I’ve read almost all of Lawrence Block’s Matthew Scudder novels, including A Walk Among the Tombstones, but happily it was long enough ago that I had forgotten all the details. Therefore I watched this film adaptation, written and directed by Scott Frank, with eager suspense. It’s an extremely hard-boiled private eye mystery, just the way I like ’em. It even gives shout-outs to Sam Spade and Philip Marlowe.
Frank, who has done well by Elmore Leonard in two films, does Block even better. There was Scudder movie released many years ago, Eight Million Ways to Die, with Jeff Bridges, that was not a success. Perhaps now, with Liam Neeson as Scudder, still with some of his Taken attitude about him, will get a series going, even if he is a bit old for the part.
Scudder is a former cop who has left the force due to alcoholism. The books consistently mention his AA meetings, and many of the plots start with people he meets there. So does this one, as a fellow alcoholic presents him with a problem: his brother’s wife has been kidnapped. The catch: the brother (Dan Stevens) is a drug dealer. Apparently a couple of psychos are snatching the significant others of prominent dealers, figuring they won’t go to the police. But these guys are really interested in cutting up their hostages into little pieces.

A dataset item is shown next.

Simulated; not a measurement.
{"formula": "SrRhGe3", "space_group": "I4mm", "property": "relaxed structure and formation energy", "method": {"name": "r²SCAN", "program": "dft", "known_error": "On alloys and other crystals with few anions or none in our tests, it missed measured formation enthalpies by 0.05 eV per atom and volumes by 1.5% on average."}, "notes": ["A learned potential took the relaxation's first steps, and DFT finished it. No distortion of lower symmetry was looked for, except any that an order of spins or orbitals brings, so the crystal may be unstable against one.", "The hull is built from a list of measured and predicted phases of these elements, in the same method. Most of those were relaxed by a learned potential and then loosely by DFT, which in a few left the potential's cell as it was.", "In our tests the cohesive energies of 22 transition metals missed by 0.4 eV per atom on average, and a compound carries its elements' errors in proportion.", "The states at the Fermi level are averaged over about 0.1 eV.", "A label such as Ge1 counts that element's sites, in the structure's order.", "The formation energy is relative to fcc Sr (ferromagnetic in r²SCAN, unlike the real metal; the moments lower it by about 8 meV per atom), fcc Rh and diamond Ge.", "Our list of phases has no other structure of this formula, so none was compared."], "structure": {"cell": {"a": 4.454, "c": 10.133}, "sites": [["Sr", "2a", 0, 0, 0], ["Rh", "2a", 0, 0, 0.3509], ["Ge", "2a", 0, 0, 0.5904], ["Ge", "4b", 0, 0.5, 0.2467]], "relaxed_in": "r²SCAN", "before_relaxation": {"source": "a calculated one from the Open Quantum Materials Database", "space_group": "I4mm", "cell": {"a": 4.474, "c": 10.207}, "sites": [["Sr", "2a", 0, 0, 0], ["Rh", "2a", 0, 0, 0.3523], ["Ge", "2a", 0, 0, 0.591], ["Ge", "4b", 0, 0.5, 0.2472]]}}, "values": {"formation_energy_eV_per_atom": -0.604, "energy_above_hull_meV_per_atom": 0, "cohesive_energy_eV_per_atom": 4.38, "band_gap_eV": 0.0, "states_at_fermi_level_per_eV_per_atom": 0.33, "unenhanced_sommerfeld_coefficient_mJ_per_K2_per_mol_of_atoms": 0.77, "density_g_per_cm3": 6.75, "volume_Å3_per_atom": 20.11, "magnetic_order": "none", "dimensions_of_bonding": 3, "is_polar": true, "nearest_neighbours_Å": {"Rh–Ge": 2.43, "Sr–Ge": 3.28}, "neighbours": {"Sr": "12 Ge (4 at 3.28, 4 at 3.35 and 4 at 3.40 Å) and 5 Rh (4 at 3.49 and 1 at 3.56 Å)", "Rh": "5 Ge (1 at 2.43 and 4 at 2.46 Å) and 5 Sr (4 at 3.49 and 1 at 3.56 Å)", "Ge1": "1 Rh at 2.43 Å, 4 Ge at 2.73 Å and 4 Sr at 3.28 Å", "Ge2": "2 Rh at 2.46 Å (129° apart), 2 Ge at 2.73 Å and 4 Sr (2 at 3.35 and 2 at 3.40 Å) [4 more Ge at 3.15 Å]"}, "lowest_mixture_of_other_formulas": [{"formula": "SrRh2Ge2", "space_group": "I4/mmm", "share_of_atoms": 0.5, "formation_energy_eV_per_atom": -0.85, "structure_is_from": "the Materials Project"}, {"formula": "SrGe2", "space_group": "P-3m1", "share_of_atoms": 0.3, "formation_energy_eV_per_atom": -0.572, "structure_is_from": "the Materials Project"}, {"formula": "Ge", "share_of_atoms": 0.2}], "energy_above_that_mixture_meV_per_atom": -7}, "notes_on_the_results": {"notes": ["The relaxed crystal is itself among the listed phases, one built by analogy with a form of SrIrGe₃.", "No lower state came from starting with parallel or opposed spins."]}, "run_times": {"relaxation_and_ground_state": ["r²SCAN single point, 10 runs: from 4 s (5 atoms, 432 k-points, light settings) to 3.0 min (10 atoms, 216 k-points, spin-polarised, light settings) on 4 vCPUs (AMD EPYC), summing to 5.3 min.", "r²SCAN single point (10 atoms, 256 k-points, spin-polarised, light settings): 29 s on 16 vCPUs (AMD EPYC).", "r²SCAN relaxation (5 atoms, 400 k-points, 4 steps): 42 s on 4 vCPUs (AMD EPYC).", "r²SCAN single point with band energies (5 atoms, 512 k-points, bands at 199 k-points): 40 s on 4 vCPUs (AMD EPYC).", "Together these used 34 vCPU-minutes."]}}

The film is set in 1999, (the book was published in 1992). The specter of Y2K, which we now was harmless, looms across the plot. It’s impossible to update Scudder, because he doesn’t fit in the digital age. He always uses pay phones, for example, and I believe there are no pay phones on the streets of New York City anymore. He befriends a homeless black teen who actually can use the Internet and fancies himself Scudder’s partner. This plot thread is a bit of a liberal fantasy, but Frank keeps the sentimentality to a minimum.
This is a grim movie. There are some lighthearted moments, mostly with the black kid, but overall it presents the city as a grid of mean streets. Justice is subjective–in fact, there are no police involved in this film at all. The tone and color pattern of the film–mostly grays–will not have you whistling a happy tune, and the closing song, a torch version of Soundgarden’s “Black Hole Sun” by Nouela, is the perfect music to grab your coat by.
Frank is also to be congratulated for an extended scene that reminded me of the baptism scene in The Godfather. This time a young woman, at an AA meeting, recites the 12 steps. This is cross-cut with the climactic shootout in a Brooklyn cemetery, and then the denouement in a house a few miles away. It’s powerful stuff.
Neeson brings the proper world-weariness to the role, though he starts the film with a New York accent that he gives up on in toward the end, his Irish brogue emerging triumphant. Stevens, who is best known for Downton Abbey, is unrecognizable as the drug dealer.
My grade for A Walk Among the Tombstones: A-.